(Beginning of Selected text)

Question about memory usage and file handling

classic Classic list List threaded Threaded
3 messages Options
Reply | Threaded
Open this post in threaded view
|

Question about memory usage and file handling

siddharth teotia
Hi All,

I have a few questions about Lucene indexing and file handling. It would be
great if someone can help with these. I had earlier asked these questions
on [hidden email] but was asked to seek help here.


(1) During indexing, is there any knob to tell the writer to use off-heap
for buffering. I didn't find anything in the docs so probably the answer is
no. Just confirming.

(2) I did some experiments with buffering threshold using
setMaxRAMBufferSizeMB() on IndexWriterConfig. I varied it from 16MB
(default), 128MB, 256MB and 512MB. The experiment was ingesting 5million
documents. It turns out that buffering threshold also controls the number
of files that are created in the index directory. In all the cases, I see
only 1 segment (since there was just one segments_1) file but there were
multiple .cfs files  -- _0.cfs, _1.cfs, _2.cfs, _3.cfs.

How can there be multiple cfs files when there is just one segment? My
understanding from the documentation was that all files for each segment
will have the same name but different extension. In this case, even though
there is only 1 segment, there are still cfs files. Does each flush result
in a new file?

The reason to do this experiment is to understand the number of open files
both while building the index and querying. I am not quite sure why I am
seeing multiple CFS files when there is only 1 segment. I was hoping there
would be only_0.cfs file.  This is true when buffer threshold is 512MB, but
there are 2 cfs files when threshold is set to 256MB, 5 cfs files when set
to 128MB and I didn't see the CFS file for the default 16MB threshold.
There were individual files (.fdx, .fdt, .tip etc). I thought by default
Lucene creates a compound file at least after the writer closes. Is that
not true?

I can see that during querying, only the cfs file is kept opened. But I
would like to understand a little bit about the number of cfs files and
based on that we can set the buffering threshold to control the heap
overhead while building the index.

(2) In my experiments, the writer commits and is closed after ingesting all
the 5million documents and after that there is no need for us to index
more. So essentially it is an immutable index. However, I want to
understand the threshold for creating a new segment. Is that pretty high?
Or if the writer is reopened, then the next set of documents will go into
the next segment and so on?

I would really appreciate some help with above questions.

Thanks,
Siddharth
Reply | Threaded
Open this post in threaded view
|

Re: Question about memory usage and file handling

Shawn Heisey-2
On 11/11/2019 1:40 PM, siddharth teotia wrote:
> I have a few questions about Lucene indexing and file handling. It would be
> great if someone can help with these. I had earlier asked these questions
> on [hidden email] but was asked to seek help here.

This mailing list (solr-user) is for Solr.  Questions about Lucene do
not belong on this list.

You should ask on the java-user mailing list, which is for questions
related to the core (Java) version of Lucene.

(End of Selected text)

Problem statement: According to the forum thread about Lucene memory usage and file handling, how many documents were ingested in the buffering threshold experiment?

(Beginning of Data for analysis)

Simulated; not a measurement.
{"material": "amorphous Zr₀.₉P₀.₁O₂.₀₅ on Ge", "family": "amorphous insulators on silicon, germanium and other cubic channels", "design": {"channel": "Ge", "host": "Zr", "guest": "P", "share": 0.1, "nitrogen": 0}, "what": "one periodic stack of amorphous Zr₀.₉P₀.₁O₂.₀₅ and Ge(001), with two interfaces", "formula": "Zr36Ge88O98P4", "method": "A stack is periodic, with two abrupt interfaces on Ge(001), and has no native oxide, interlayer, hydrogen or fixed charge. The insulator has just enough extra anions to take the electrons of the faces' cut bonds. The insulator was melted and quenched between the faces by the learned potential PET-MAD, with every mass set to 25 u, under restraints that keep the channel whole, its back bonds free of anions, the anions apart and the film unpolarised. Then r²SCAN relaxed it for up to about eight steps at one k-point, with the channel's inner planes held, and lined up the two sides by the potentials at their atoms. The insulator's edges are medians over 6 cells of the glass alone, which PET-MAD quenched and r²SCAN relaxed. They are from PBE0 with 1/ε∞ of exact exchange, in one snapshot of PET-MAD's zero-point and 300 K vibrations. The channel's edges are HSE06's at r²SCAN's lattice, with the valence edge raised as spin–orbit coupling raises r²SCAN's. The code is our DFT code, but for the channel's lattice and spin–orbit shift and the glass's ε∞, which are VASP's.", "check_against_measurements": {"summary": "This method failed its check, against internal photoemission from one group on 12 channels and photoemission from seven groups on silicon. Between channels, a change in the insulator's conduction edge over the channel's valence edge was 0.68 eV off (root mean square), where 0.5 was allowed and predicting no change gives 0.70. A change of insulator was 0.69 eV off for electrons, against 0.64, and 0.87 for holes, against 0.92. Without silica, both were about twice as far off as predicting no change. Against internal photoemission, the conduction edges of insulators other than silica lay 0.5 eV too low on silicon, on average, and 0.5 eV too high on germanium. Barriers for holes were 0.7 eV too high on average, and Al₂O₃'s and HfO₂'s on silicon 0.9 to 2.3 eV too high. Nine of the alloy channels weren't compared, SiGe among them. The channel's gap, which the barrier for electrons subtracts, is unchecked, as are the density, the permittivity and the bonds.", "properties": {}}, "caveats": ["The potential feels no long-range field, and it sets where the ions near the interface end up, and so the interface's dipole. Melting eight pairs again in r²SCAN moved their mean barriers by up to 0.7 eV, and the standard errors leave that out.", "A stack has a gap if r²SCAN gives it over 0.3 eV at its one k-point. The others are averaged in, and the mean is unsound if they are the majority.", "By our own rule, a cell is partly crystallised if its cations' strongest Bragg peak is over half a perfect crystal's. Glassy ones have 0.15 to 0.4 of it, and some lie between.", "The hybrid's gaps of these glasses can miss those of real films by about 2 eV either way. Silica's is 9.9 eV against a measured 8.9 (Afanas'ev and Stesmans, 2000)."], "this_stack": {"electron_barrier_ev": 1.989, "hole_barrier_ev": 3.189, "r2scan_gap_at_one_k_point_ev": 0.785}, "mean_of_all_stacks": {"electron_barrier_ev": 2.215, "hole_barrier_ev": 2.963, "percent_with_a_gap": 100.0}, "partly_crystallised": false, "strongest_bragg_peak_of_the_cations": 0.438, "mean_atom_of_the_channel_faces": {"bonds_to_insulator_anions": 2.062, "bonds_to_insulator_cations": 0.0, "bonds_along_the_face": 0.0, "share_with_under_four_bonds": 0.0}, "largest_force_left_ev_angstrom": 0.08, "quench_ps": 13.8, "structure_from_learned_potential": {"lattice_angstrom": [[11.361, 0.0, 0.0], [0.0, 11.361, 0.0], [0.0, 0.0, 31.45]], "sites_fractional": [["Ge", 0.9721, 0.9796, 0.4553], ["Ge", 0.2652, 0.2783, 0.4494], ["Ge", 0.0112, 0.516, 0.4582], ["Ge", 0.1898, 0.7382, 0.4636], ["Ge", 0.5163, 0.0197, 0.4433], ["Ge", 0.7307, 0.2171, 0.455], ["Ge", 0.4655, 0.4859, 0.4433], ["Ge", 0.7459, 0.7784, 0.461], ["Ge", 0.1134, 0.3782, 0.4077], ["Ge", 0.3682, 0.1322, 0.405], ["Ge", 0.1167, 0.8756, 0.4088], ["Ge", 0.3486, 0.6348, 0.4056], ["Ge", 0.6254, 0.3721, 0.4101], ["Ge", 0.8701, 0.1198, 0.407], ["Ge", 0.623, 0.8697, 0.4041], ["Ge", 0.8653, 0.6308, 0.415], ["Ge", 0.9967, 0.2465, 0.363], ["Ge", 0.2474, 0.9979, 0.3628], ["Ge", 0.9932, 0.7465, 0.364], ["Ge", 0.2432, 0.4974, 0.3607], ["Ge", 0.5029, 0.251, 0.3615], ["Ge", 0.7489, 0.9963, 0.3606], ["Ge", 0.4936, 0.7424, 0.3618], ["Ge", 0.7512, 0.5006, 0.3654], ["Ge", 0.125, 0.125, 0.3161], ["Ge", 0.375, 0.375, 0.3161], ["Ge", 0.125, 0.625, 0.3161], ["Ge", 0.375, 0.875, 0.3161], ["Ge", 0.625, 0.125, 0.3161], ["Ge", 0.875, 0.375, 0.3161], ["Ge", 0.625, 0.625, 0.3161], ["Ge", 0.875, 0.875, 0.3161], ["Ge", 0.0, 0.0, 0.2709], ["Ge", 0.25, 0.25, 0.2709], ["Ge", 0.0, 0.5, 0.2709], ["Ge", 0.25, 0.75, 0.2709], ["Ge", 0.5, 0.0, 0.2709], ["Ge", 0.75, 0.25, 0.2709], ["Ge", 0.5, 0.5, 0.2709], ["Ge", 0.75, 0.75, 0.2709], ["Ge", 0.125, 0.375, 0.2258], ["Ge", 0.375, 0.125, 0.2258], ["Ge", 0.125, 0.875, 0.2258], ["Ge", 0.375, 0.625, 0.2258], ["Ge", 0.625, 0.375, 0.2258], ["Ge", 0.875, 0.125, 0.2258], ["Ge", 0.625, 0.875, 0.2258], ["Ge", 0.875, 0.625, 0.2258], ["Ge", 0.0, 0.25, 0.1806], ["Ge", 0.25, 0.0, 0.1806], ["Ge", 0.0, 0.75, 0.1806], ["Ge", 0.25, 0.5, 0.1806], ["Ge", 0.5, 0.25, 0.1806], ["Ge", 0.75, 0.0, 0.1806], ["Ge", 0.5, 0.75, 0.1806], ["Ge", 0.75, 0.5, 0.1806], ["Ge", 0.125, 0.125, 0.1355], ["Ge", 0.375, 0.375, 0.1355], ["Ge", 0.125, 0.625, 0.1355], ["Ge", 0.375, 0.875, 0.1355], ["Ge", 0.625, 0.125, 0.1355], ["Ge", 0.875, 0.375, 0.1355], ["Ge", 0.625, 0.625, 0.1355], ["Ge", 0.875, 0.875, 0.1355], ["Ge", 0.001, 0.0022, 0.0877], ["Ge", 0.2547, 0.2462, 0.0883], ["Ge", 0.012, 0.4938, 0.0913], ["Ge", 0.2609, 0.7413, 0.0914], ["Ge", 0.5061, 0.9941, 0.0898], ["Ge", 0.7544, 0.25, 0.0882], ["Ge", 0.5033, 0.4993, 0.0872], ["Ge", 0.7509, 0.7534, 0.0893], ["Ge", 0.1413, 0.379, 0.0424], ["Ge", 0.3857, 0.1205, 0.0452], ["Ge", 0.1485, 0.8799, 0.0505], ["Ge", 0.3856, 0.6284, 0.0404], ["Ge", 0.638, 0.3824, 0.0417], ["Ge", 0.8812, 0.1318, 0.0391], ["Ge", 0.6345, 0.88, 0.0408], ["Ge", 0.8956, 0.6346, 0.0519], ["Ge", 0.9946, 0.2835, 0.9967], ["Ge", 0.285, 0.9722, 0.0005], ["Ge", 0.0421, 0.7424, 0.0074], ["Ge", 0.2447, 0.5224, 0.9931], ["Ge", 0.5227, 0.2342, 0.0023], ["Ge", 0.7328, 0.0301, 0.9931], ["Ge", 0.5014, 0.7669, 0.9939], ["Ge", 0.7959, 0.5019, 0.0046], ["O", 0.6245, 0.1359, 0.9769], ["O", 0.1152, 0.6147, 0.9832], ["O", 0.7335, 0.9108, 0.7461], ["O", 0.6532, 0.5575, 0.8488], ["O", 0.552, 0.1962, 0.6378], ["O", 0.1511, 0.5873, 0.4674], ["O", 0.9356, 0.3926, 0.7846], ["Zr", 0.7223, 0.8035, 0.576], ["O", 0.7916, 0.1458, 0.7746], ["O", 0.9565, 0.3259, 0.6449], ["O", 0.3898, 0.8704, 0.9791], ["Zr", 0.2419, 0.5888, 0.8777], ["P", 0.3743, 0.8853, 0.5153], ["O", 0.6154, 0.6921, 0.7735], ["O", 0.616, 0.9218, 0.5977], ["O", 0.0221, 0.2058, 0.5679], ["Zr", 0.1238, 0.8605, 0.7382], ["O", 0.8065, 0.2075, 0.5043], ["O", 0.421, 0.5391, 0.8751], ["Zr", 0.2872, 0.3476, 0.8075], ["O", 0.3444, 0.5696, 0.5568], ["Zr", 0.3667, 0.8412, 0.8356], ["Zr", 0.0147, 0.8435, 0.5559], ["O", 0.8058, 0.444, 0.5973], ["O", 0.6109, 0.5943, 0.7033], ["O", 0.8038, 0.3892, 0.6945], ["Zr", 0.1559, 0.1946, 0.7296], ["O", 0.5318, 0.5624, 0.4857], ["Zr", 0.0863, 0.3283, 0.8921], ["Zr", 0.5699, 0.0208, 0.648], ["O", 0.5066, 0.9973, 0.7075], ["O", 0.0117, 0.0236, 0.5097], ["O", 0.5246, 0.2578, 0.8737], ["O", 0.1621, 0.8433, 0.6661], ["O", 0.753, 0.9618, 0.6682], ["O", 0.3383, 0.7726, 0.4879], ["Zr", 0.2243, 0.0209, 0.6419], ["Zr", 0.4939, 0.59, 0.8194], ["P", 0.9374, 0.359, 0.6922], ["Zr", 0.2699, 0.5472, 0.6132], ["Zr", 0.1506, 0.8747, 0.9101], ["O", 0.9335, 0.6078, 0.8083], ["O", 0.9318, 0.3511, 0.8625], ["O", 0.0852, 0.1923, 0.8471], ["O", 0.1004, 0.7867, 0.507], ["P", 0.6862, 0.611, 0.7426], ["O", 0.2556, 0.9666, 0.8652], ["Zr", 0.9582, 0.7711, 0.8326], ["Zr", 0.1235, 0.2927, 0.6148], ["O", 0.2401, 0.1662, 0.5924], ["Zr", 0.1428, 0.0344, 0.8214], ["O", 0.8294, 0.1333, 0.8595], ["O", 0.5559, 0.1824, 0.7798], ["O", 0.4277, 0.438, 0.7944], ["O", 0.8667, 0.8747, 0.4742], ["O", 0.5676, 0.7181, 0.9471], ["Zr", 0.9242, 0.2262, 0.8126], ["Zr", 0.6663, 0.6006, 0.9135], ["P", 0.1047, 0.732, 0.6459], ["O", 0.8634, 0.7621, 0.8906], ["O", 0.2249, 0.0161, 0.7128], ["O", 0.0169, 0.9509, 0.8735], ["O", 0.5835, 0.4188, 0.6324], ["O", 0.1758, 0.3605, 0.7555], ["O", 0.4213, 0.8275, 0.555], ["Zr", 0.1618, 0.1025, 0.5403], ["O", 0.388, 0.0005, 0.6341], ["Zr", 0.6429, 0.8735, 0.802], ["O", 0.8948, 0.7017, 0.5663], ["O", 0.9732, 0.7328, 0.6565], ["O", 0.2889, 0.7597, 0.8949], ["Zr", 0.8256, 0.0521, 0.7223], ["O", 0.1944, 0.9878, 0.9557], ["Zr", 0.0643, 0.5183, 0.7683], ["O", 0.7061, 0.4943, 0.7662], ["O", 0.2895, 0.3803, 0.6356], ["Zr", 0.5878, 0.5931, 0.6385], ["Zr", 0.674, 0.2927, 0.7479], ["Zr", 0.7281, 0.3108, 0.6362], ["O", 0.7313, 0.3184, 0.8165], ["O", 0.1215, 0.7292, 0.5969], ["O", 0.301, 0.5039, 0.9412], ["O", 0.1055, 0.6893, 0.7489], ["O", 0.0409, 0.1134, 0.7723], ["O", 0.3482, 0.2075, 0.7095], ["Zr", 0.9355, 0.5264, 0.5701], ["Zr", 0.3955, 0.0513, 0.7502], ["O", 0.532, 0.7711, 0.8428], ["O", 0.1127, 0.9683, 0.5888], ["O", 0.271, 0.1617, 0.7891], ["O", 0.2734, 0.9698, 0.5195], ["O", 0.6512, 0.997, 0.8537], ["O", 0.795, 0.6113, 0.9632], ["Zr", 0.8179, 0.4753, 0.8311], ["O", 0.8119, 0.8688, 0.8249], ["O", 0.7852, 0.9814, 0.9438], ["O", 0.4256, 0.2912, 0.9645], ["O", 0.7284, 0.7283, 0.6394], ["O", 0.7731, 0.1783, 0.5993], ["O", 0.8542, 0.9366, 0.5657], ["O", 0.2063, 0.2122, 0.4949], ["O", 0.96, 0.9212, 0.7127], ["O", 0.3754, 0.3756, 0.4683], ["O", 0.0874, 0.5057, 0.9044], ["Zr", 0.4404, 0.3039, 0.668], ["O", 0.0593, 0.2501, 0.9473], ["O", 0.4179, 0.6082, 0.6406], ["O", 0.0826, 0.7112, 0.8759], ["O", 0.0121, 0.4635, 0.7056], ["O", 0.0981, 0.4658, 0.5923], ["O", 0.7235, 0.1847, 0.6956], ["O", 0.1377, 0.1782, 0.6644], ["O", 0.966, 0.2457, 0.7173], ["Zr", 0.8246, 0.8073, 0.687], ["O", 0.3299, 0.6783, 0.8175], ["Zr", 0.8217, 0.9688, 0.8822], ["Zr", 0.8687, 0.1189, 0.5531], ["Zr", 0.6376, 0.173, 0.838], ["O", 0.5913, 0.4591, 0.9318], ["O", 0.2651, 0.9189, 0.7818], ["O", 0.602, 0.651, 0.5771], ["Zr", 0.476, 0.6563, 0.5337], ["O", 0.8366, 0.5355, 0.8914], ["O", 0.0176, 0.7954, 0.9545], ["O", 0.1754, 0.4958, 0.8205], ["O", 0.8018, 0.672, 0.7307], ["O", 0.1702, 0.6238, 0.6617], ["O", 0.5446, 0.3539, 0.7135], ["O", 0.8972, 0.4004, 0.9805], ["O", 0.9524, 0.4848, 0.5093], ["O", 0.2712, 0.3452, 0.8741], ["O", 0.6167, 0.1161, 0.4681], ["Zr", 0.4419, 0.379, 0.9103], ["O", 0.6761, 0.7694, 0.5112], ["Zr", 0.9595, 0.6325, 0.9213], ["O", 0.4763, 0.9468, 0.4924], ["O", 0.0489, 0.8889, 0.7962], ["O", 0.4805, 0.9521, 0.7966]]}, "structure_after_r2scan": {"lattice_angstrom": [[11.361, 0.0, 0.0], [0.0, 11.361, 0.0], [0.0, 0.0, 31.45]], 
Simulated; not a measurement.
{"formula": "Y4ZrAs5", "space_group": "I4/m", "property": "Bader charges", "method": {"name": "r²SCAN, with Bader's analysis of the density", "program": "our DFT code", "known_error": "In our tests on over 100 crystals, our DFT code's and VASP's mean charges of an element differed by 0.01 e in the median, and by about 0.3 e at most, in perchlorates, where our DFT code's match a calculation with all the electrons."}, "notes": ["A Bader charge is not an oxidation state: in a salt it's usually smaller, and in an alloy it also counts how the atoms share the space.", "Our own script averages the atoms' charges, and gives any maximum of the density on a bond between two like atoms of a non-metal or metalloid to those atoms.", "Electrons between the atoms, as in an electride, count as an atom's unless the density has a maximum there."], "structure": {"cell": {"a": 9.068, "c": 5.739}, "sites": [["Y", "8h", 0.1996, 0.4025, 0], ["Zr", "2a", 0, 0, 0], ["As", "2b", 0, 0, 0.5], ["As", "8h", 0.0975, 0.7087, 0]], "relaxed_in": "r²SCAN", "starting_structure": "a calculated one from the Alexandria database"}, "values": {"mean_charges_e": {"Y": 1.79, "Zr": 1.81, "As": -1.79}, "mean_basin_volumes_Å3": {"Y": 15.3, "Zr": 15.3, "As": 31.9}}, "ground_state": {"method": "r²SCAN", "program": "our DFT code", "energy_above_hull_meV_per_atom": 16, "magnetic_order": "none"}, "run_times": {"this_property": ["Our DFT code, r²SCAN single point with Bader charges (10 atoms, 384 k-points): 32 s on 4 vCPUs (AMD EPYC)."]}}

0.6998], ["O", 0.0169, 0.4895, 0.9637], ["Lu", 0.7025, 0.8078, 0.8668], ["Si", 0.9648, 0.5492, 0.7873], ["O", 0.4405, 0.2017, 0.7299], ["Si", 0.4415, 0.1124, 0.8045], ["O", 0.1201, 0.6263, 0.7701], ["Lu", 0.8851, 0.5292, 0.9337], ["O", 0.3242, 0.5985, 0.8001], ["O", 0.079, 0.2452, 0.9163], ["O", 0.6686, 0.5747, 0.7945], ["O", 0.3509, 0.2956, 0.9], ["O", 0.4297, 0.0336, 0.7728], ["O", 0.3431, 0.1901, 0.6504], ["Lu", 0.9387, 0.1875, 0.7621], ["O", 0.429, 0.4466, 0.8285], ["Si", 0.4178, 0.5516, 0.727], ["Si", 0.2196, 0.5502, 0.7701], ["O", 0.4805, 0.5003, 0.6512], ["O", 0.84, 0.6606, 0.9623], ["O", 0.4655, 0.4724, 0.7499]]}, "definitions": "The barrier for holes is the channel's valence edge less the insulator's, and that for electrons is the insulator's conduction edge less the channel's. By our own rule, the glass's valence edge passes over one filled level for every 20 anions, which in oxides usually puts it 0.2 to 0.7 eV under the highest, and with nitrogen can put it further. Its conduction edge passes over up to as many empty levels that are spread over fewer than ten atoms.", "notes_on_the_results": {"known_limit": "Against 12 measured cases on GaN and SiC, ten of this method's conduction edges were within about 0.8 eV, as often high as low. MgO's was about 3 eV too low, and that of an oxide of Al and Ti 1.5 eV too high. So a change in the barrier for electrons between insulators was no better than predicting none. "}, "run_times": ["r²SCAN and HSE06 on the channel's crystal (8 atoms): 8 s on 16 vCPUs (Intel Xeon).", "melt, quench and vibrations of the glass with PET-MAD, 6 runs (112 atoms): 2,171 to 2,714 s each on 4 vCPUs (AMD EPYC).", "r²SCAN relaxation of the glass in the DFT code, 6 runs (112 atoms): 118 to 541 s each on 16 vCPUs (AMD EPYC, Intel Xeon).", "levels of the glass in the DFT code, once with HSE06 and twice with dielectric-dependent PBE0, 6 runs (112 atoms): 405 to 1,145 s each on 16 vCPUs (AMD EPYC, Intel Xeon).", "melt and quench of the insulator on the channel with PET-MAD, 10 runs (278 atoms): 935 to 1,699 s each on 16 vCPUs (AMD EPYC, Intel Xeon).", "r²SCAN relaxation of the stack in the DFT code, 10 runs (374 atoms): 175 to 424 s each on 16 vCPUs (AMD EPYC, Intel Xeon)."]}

(End of Data for analysis)

Answer to this exercise: 5 million documents.